The proposed gas station would include a 3,300-square-foot structure and two islands with six gas pumps, or 12 nozzles.
Jones claimed that the company is pursuing a zone change for the residential property to create a larger buffer between the gas station and the other homes on Lockwood Boulevard.
Township Road Superintendent Marilyn Kenner, who lives on Lockwood Boulevard, disputed that claim, noting that a vocal opponent of the project owns the second parcel zoned residential.
"Don't continue to make the same mistake by zoning that parcel commercial or you will continue the commercial creep down Lockwood," said Kenner, "We need to protect our neighborhood. We need to protect our residents."
Commissioners agreed with Kenner, noting that building a gas station across the street from the future store could exacerbate traffic.
"God forbid someone gets hurt or killed in that intersection," said commission chairman Peter Lymber.
The commissioners' decision will be referred to Boardman trustees.
But, as Lymber pointed out at the end of the meeting, the commission's rejection is just a recommendation.

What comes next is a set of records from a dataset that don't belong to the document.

Computed values

| compound | symmetry | case | method | remark | result | experiment |
|---|---|---|---|---|---|---|
| CoRuTa<sub>4</sub> | P4/mmm | - | SevenNet-0 (machine-learned potential) | without LO-TO splitting | top zone-centre optical mode 172 cm^-1 | - |
| YYbAl<sub>2</sub>O<sub>6</sub> | P-3m1 | - | PBE0 | 4f levels left out | calculated E<sub>gap</sub> 6.2 eV | - |
| Th<sub>5</sub>Sb<sub>3</sub> | P6<sub>3</sub>/mcm | at a pressure of 2 GPa | DFT-r2SCAN | - | cell parameter a 9.331 Å; lattice constant c 6.377 Å; mass per unit volume 10.54 g cm⁻³; average distance from each atom to its closest neighbor 3.172 Å; shortest Th–X distance (X in the first shell) 3.166 Å; longest Th–X distance (X = first-shell neighbor) 3.394 Å | - |
| Mo<sub>2</sub>S<sub>3</sub>Se | P2/m | - | PBE+D3(BJ) | - | mass per unit volume 5.687 g cm⁻³; average distance from each atom to its closest neighbor 2.418 Å; cell parameter a 5.501 Å; lattice parameter b 3.179 Å; lattice constant c 12.26 Å; β angle of the conventional unit cell 90.49 degrees | - |
| sinoite (disilicon dinitride oxide) | - | - | DFT (LDA) | doubtful: it includes the strain energy of another functional's geometry | E<sub>f</sub> -2.0 eV per atom | formation enthalpy -888 kJ/mol (powder, 298.15 K, Knudsen-cell mass spectrometry) |
| Pb<sub>2</sub>SnHfO<sub>6</sub> | P4/mmm | - | SCAN | doubtful: it includes the strain energy of another functional's geometry | E<sub>f</sub> -2.2 eV per atom | - |
| CuAl<sub>4</sub> | Ccce | at a pressure of 5 GPa | DFT-PBEsol | - | cell parameter a 5.416 Å; lattice parameter b 10.68 Å; lattice constant c 5.414 Å; mass per unit volume 3.638 g cm⁻³; average distance from each atom to its closest neighbor 2.402 Å; shortest Al–X distance (X in the first shell) 2.402 Å | - |
| TaNbN<sub>2</sub> | P-6m2 | - | TPSS | - | electronic density of states near the Fermi level (within about 0.2 eV) 0.067 states/eV per atom | - |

Within mBEEF, a sheet of V2CAs2 (space group R-3m) (2 layers) is found to have a calculated band-gap energy of 0.0 eV.
Within r2SCAN+D3(BJ)-ATM, Mg4VO5 (001) (space group No. 87) (t_film = 4.2 Å) (remark: not the ground state) is found to have a calculated band-gap energy of 0.3 eV.
Ba3RuN3 (space group No. 176) was studied in HSE, where its calculated band-gap energy equals 0.0 eV.
The (010) surface of RhSbO4 (space group P21/c) (4.6 Å film) was studied in HSE, where its calculated band-gap energy equals 2.6 eV.
Ga4N3P (11-20) (space group No. 160) (t_film = 6.7 Å) was studied in BEEF-vdW, where its calculated band-gap energy equals 1.0 eV.
Within vdW-DF3-opt2, YRu4As12 (space group No. 204) is found to have a calculated band-gap energy of 0.0 eV.
HfTi5In6 (space group Immm) was studied in HSE, where its calculated band-gap energy equals 0.0 eV.
Within r²SCAN, Zr4Cu3 (101) (space group No. 139) (t_film = 12.7 Å) is found to have a calculated band-gap energy of 0.0 eV.
The (110) surface of BeGeSb2 (space group I-42d) (4.1 Å film) was studied in HISS, where its calculated band-gap energy equals 1.2 eV.
Within HSE, a (001)-cut slab of Ta3Mo (approx. thickness: 11 Å, orientation: {332} (parent cubic basis), substitution: W for outermost Ta) is found to have a calculated band-gap energy of 0.0 eV.
Within HSE06+D3(BJ), As5P3 (space group P1) is found to have a calculated band-gap energy of 0.3 eV.
Within HSE, TlTaF6 (11-20) (space group No. 166) (t_film = 11.6 Å) is found to have a calculated band-gap energy of 6.2 eV.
Simulation summary

| crystal | space group | system | functional | surface energy [J/m²] |
|---|---|---|---|---|
| TaNb4Ni4P4 (121) surface | I4/m | no spin | r²SCAN | 2.3 |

| Compound | Space group | Theory | Spin Hall conductivity in r2SCAN with the spin along its own flow [ħ/e S/cm] | Spin Hall conductivity in r2SCAN [ħ/e S/cm] |
|---|---|---|---|---|
| ScHfSb | P4/nmm | r²SCAN, intrinsic part, bands filled at 300 K | 50 | -53 |
| monoclinic Sc6SbSe5 | C2/m | r²SCAN, intrinsic part, bands filled at 300 K | 47 | -13 |
| tetragonal Ca5Au3 | I4/mcm | r²SCAN, intrinsic part, bands filled at 300 K | 223 | -135 |
| Hf3InN | Cmcm | r²SCAN, intrinsic part, bands filled at 300 K | 97 | -302 |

IrTlLi₆O₆ [R3̄m, rhombohedral] by r2SCAN shifted to the HSE06 gap → refractive index for 589 nm light polarised normal to the c axis 2.16, index of refraction along c at a wavelength of 589 nm 2.93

Computed values

Crystal	System	Theory	Remark	Transition level above valence band of 4H-SiC (+2/+1) [eV]	Transition level above valence band of 4H-SiC (-1/-2) [eV]
a Si dangling bond (backed by three C) with N in place of the Si near the interface of SiO2 on the polar faces of 4H-SiC	0.8 Å into the 4H-SiC from interface 1, the Si face, (0001), of 4H-SiC against SiO2	HISS	one site in one model; one charge is only metastable; the same calculation in HSE06 missed its lab check	-0.32	3.74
Calculated properties

Crystal, Space group, System, Method, Remark, Result
FeCoPt2, P4/mmm, -, PBEsol+DMFT, -, largest lasting moment of a d shell in the paramagnet 2.682 μB; largest instantaneous moment of a d shell 2.885 μB
AgAlS2, P4_2/m, -, DFT-r2SCAN, -, bulk modulus 10 GPa
La2AsN, P4/mmm, +2.4% uniaxial strain parallel to [110], r2SCAN+D3(BJ), -, volume 24.8 Å³ per atom
Na2LiWO3F3, R3, -, DFT-PBEsol, -, volume 12.5 Å³ per atom
Y4Zn3In, R-3m, (11-20) in-plane biaxial strain of +1%, SevenNet-l3i5 (machine-learned potential), -, "energy relative to the unstrained cell 1.348 meV/atom; mean in-plane stress, positive in tension 0.881 GPa"
Ta2NbReSe8, Pmm2, -, DFT-HSE06, -, calculated band gap 0.00 eV
NbV2Si, Ama2, (100) in-plane biaxial strain of -0.5%, PET-MAD-S 1.6 (machine-learned potential), -, volume 14.0 Å³ per atom
ScAuGa, C2/m, -, TM, -, density of states within about 0.2 eV of the Fermi level 0.424 states/eV per atom
CaLa2SiO6, R-3, -, RPA@r2SCAN, -, energy of formation -3.39 eV per atom
MoAlO2, R-3m, under 16 GPa pressure, optB88-vdW, -, density of states within about 0.2 eV of the Fermi level 0.240 states/eV per atom; mean Fermi velocity 6.832 10⁵ m/s
BaSrSe2O8, P-3m1, -, DFT (LDA), doubtful, hole mass (harmonic mean over directions) 2.205 m_e
Pb2GeI6, R-3m, -, DD-RSH-CAM, -, calculated band gap 2.72 eV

{"compound": "gaseous WH5⁻", "system": "triplet, anion of: tungsten pentahydride", "method": "ωB97X-D3(BJ)", "distance from the W centre to the nearest ligand H atom [Å]": 1.733, "maximum centre-to-ligand W–H distance [Å]": 1.873, "smallest angle between two W–H bonds at the same W atom [°]": 78, "largest hydrogen–tungsten–hydrogen bond angle [°]": 176}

- Sc<sub>39</sub>N<sub>34</sub> (P-3m1, no. 164): r2SCAN meta-GGA formation energy per atom -2.0 eV per atom
- Sc<sub>3</sub>Se (Pnma, no. 62): r2SCAN meta-GGA formation energy per atom -0.9 eV per atom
formula, symmetry, case, theory, elastic Debye temperature [K]
AlGa2Sb3, Imm2, at 8 GPa, r²SCAN, 281.4
tetragonal B3AlP4, P-4m2, -, GGA-PBEsol, 842.3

Calculated properties

1. cassiterite (stannic oxide), iron incorporated on the tin sublattice (FeSn), charge +1, 3 unpaired electrons: r2SCAN distance from Fe to O (the 4 nearest O) 1.89 Å, stretching force constant between Fe and O (the 4 nearest O) 4.3 eV/Å², distance from Fe to O (the 5th to 6th nearest O) 1.93 Å, stretching force constant between Fe and O (the 5th to 6th nearest O) 2.3 eV/Å²
2. wurtzite zinc(II) oxide, iron incorporated on the zinc sublattice (FeZn), charge +1, 5 unpaired electrons: HSE06 distance from Fe to O (the 4 nearest O) 1.90 Å, stretching force constant between Fe and O (the 4 nearest O) 10.1 eV/Å²
3. sapphire (aluminum oxide), iron incorporated on the aluminum sublattice (FeAl), neutral, 5 unpaired electrons: PBEsol distance from Fe to O (the 3 nearest O) 1.91 Å, stretching force constant between Fe and O (the 3 nearest O) 8.7 eV/Å², distance from Fe to O (the 4th to 6th nearest O) 2.10 Å, stretching force constant between Fe and O (the 4th to 6th nearest O) 2.1 eV/Å²
4. beta-gallium(III) oxide, iron interstitial (Fe_i), charge +1, 3 unpaired electrons: r2SCAN distance from Fe to O (the nearest O) 1.81 Å, distance from Fe to O (the 2nd to 3rd nearest O) 2.00 Å, distance from Fe to Ga (the nearest Ga) 2.33 Å
5. m-hafnia, iron incorporated on the hafnium sublattice (FeHf), charge -1, 5 unpaired electrons: HSE06 distance from Fe to O (the nearest O) 1.95 Å, stretching force constant between Fe and O (the nearest O) 4.4 eV/Å², distance from Fe to O (the 2nd nearest O) 1.96 Å, stretching force constant between Fe and O (the 2nd nearest O) 4.0 eV/Å², distance from Fe to O (the 3rd nearest O) 2.05 Å, stretching force constant between Fe and O (the 3rd nearest O) 2.2 eV/Å²
6. indium gallium zinc oxide (ZnInGaO4) in No. 160, iron incorporated on the zinc sublattice (FeZn), ordered model, charge +2, 4 unpaired electrons: PBEsol (remark: its small supercell probably lowers the symmetry) distance from Fe to O (the nearest O) 1.79 Å, stretching force constant between Fe and O (the nearest O) 12.9 eV/Å², distance from Fe to O (the 2nd to 3rd nearest O) 1.88 Å, stretching force constant between Fe and O (the 2nd to 3rd nearest O) 6.7 eV/Å², distance from Fe to O (the 4th nearest O) 1.90 Å, stretching force constant between Fe and O (the 4th nearest O) 5.8 eV/Å²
DFT results

[DFT-HSE06] CoSi2 in I4/mcm, at 6 GPa: mean density of states in a window of roughly ±0.2 eV centred on EF = 0.234 states/eV per atom
[DFT (LDA)] AgCuSn2 in #123: volume per atom = 19.0 Å³/atom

Simulation summary

crystal  space group  functional  volume per atom [Å^3/atom]
lithium tetrathioantimonate  I-43m  PET-MAD-S 1.6 (machine-learned potential)  20
Sn8SSe7  Pm  rev-vdW-DF2  27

Compound & Symmetry & Case & experimental value & Theory & Result \\
\hline
Ni$_{4}$Cu$_{2}$Be$_{3}$Si$_{3}$ & I4/mmm & - & - & DFT-r2SCAN & magnetic moment 0.00 μ_B/atom \\
Ba$_{2}$Y(CO$_{3}$)$_{2}$F$_{3}$ & Pbcn & - & - & DFT-HSE06 & calculated E$_{g}$ (direct) 7.37 eV \\
SrLaMgSbO$_{6}$ & Pc & - & - & DFT-r2SCAN & B$_{0}$ 141 GPa \\
Rb$_{2}$Cr$_{2}$O$_{7}$ & C2/c & - & Rb2Cr2O7 (triclinic, P-1): density = 3.125 g/cm³ & DFT-r2SCAN & mass density 3.29 g/cm^3; E$_{compound}$ − E$_{competing}$ phases -30 meV atom⁻¹; cohesion energy 4.61 eV atom⁻¹ \\
Al$_{2}$Mo$_{3}$O$_{12}$ & R$\bar{3}$c & - & - & DD-r²SCANH with spin-orbit coupling & excess of the smallest direct bandgap over the fundamental bandgap at the DD-r2SCANH level 0.05 eV \\
Hg2Cd3TeS4 & I-4m2 & - & - & DFT-HSE06 & calculated E$_{g}$ (direct) 0.67 eV \\
CaBe2Ge2-type PrNi$_{2}$As$_{2}$ (111) & - & without spin polarization & - & DFT-r2SCAN & E$_{surf}$ 1.09 J m⁻² \\
Zn$_{2}$AsCl & I$\bar{4}$2d & - & - & r²SCAN+rVV10 & magnetic moment 0.00 μ_B/atom \\
MnIn$_{14}$GeTe$_{8}$Se$_{16}$ & P1 & - & - & r²SCAN+rVV10 & E$_{form}$ -0.55 eV atom⁻¹ \\
Zr$_{4}$C$_{3}$Te$_{2}$ (0001) & P6$_{3}$/mmc & - & - & DFT-r2SCAN & work function φ 4.55 eV \\
LaCu$_{3}$Al$_{2}$ (201) & Cmmm & - & - & DFT-r2SCAN & work function φ 3.72 eV \\
AgNbO$_{3}$ & C2/m & - & AgNbO3 (Pbcm): volume = 12.15 Å³/atom (292 K, diffraction) & DFT-r2SCAN & atomic volume 14.2 Å^3/atom \\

Calculated properties

Calculations on Ta₃W₂C₅ [Immm] with DFT-r2SCAN yield an average DOS within approximately ±0.2 eV of the Fermi level of 0.378 states/eV per atom.
Calculations on B20 RuSi (under 4.5 GPa pressure) with DFT-PBE yield a computed lowest direct bandgap of 0.323 eV. As measured, RuSi (P213) at ambient pressure has a band gap of 0.26 eV (electrical transport).
Calculations on ordered Na₀.₅Li₀.₅Cl [P4/mmm] (-1.5% biaxial strain parallel to (001)) with DFT-PBE yield a total energy per atom referenced to zero strain of 1.943 meV atom⁻¹ and a mean in-plane stress (negative in compression) of -0.957 GPa.
With DFT (LDA), we obtain for LiAuSb [P4₂/mmc] an average DOS within approximately ±0.4 eV of the Fermi level of 0.392 states/eV per atom and an energy per atom referenced to the F-43m atomic arrangement of 79.52 meV atom⁻¹.
Calculations on LiMgPtSn [F-43m] with DFT-PBEsol yield an average DOS within approximately ±0.2 eV of the Fermi level of 0.270 states/eV per atom, a mean Fermi speed of 9.738 10⁵ m/s, a Hill-averaged shear modulus GH of 45.67 GPa, an E_Hill of 118.5 GPa, an elastic modulus C11 of 125.7 GPa and an elastic modulus C12 of 83.79 GPa.
With WC, we obtain for Sr₂SbTaO₆ [P4/mmm] (under 8 GPa pressure) a computed energy gap of 0.00 eV.
Calculations on TaNbV₂Ni₂ [Amm2] with DFT-PBE yield a maximum spin magnetic moment on a single atom of 0.000 μB.
With DFT-PBE, we obtain for InAlN2 [P-6m2] (at 16 GPa) a cell volume per atom of 11.9 Å³ per atom.
With DFT-PBEsol, we obtain for FePdNiPt [P4/mmm] (remark: doubtful: the average over energy may be far from the value at the Fermi level itself, and can even change the other way) an average DOS within approximately ±0.2 eV of the Fermi level of 0.942 states/eV per atom.
With DFT-PBEsol, we obtain for NaFeAs [P4/nmm] (+2.4% biaxial strain in the (001) plane, other dimensions held) an average DOS within approximately ±0.2 eV of the Fermi level of 0.477 states/eV per atom, a total energy per atom referenced to zero strain of 8.828 meV atom⁻¹ and a mean in-plane stress (negative in compression) of 3.569 GPa.
Calculations on La4S5O [Cm] (-1.2% biaxial strain in the (001) plane) with DFT-PBE yield a longest S bond length in the first coordination shell of 3.426 Å and a perpendicular strain ε⊥ along the (001) normal of 1.323 %.
With SCAN, we obtain for Sn₃PtS₈ [P-3m1] (remark: doubtful: it includes the strain energy of another functional's geometry) a ΔEf of -0.45 eV atom⁻¹.
With DFT-PBE, we obtain for orthorhombic NiGe [Pnma] (remark: doubtful: it includes the strain energy of another functional's geometry) a ΔEf of -0.28 eV atom⁻¹.
With vdW-DF-cx, we obtain for Heusler TiFe₂Sn [Fm-3m] (-2.4% biaxial strain parallel to (001)) a cell volume per atom of 13.1 Å³ per atom. In experiments on unstrained TiFe2Sn (Fm-3m), the volume is 14.01 Å³/atom (diffraction).
With rev-vdW-DF2, we obtain for In₅ScN₆ [Cm] a reciprocal of the direction-averaged inverse hole effective mass of 0.251 m₀.
Calculations on VNb₅C₆ [R32] (under 3 GPa pressure) with DFT-PBE yield an average DOS within approximately ±0.4 eV of the Fermi level of 0.773 states/eV per atom.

| Formula | Symmetry | System | Method | Result |
|---|---|---|---|---|
| Hf3FeCo2Pt6 | C2/m | - | DFT (r2SCAN) | DOS within ~0.4 eV of EF 0.459 states/eV per atom; degree of spin polarisation around EF -56.89 %; max. Γ phonon freq. (computed cell) 216.5 1/cm; largest local magnetic moment (spin contribution) 2.678 μ_B; formation energy referenced to the P4/mmm phases of HfCoPt2 and HfFePt2 8.898 meV atom⁻¹ |
| trigonal GaGeP | P3m1 | - | hybrid DFT (HSE06) | elastic stiffness coefficient c13 34.12 GPa; elastic stiffness coefficient c33 178.0 GPa; elastic stiffness coefficient c44 50.30 GPa; Poisson's ratio (Hill) 0.218; HV (empirical estimate) 8.492 GPa; polycrystalline longitudinal sound velocity 5.882 km s⁻¹ |
| monoclinic LuB | P2_1/m | - | WC | DOS within ~0.4 eV of EF 0.590 states/eV per atom |
| Cd4Hg3S6Se | R3m | - | DFT (PBEsol) | cell volume per atom 25 Å3/atom |
| hexagonal SiSn | P-6m2 | -2% (0001) biaxial strain | DFT (r2SCAN) | unit-cell parameter a 4.148 Å; cell length c 7.040 Å; theoretical density 4.648 g/cm3; mean nearest-neighbour distance 2.464 Å; minimum first-shell coordination distance d_min of Si 2.360 Å; largest Si–ligand distance in the first coordination shell 2.567 Å |
| orthorhombic HgPb3STe3 | Amm2 | - | hybrid DFT (HSE06) | cell volume per atom 33 Å3/atom |
| tetragonal Al3PtLa | I4mm | - | DFT (r2SCAN) | basal-plane ρe-ph at 300 K 23.90 μΩ·cm; ρc (phonon-limited, 300 K) 30.84 μΩ·cm; electron-phonon interaction constant lambda 0.466; electron mean free path at 300 K 6.617 nm |
| cubic In4SbN3 | Pm-3m | - | PBEsol+SOC | DOS within ~0.2 eV of EF 0.436 states/eV per atom |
PET-OMat-S (machine-learned potential) predicts that GaHfIn2 (#119) has a minimum optical phonon frequency ω_min at the Γ point (imaginary modes negative) of 62.60 cm⁻¹.

r2SCAN predicts that In2Ga4PAs5 (Pmm2) (-3.6% uniaxial strain along [001], other dimensions held) has a minimum optical phonon frequency ω_min at the Γ point (imaginary modes negative) of 51.33 cm⁻¹.

PET-MAD-S 1.6 (machine-learned potential) gives AsB4N2P (#25) a minimum optical phonon frequency ω_min at the Γ point (imaginary modes negative) of 213.7 cm⁻¹.

PBEsol+SOC predicts that CCsFO3Pb (#187) (+1% biaxial strain in the (0001) plane) has a minimum optical phonon frequency ω_min at the Γ point (imaginary modes negative) of -64.82 cm⁻¹.

HSE06 gives AlB2-type CrB2 (P6/mmm) (+1.5% biaxial strain in the (11-20) plane) a minimum optical phonon frequency ω_min at the Γ point (imaginary modes negative) of 404.3 cm⁻¹.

"Meijer has had better luck with the trustees than the zoning commission," said Lymber.
The trustees can overturn the rejection with a majority vote.
The 39-acre property Meijer purchased in June consists of a 22-acre conservation easement that cannot be developed. The size of the easement increased from 17 acres in exchange for adding three acres to the portion that is zoned commercial.
The zoning commission initially rejected the grocery chain's request to increase the portion zoned commercial but township trustees later approved the change in exchange for increasing a conservation easement.
"As I understand it, this is a recommending board, so we still have the option to proceed with the trustees and take up our case with the trustees. But we'll talk about it internally before we make that decision," Jones said after the meeting.
The decision will not affect the company's plan to break ground on the new store next month, said Jones.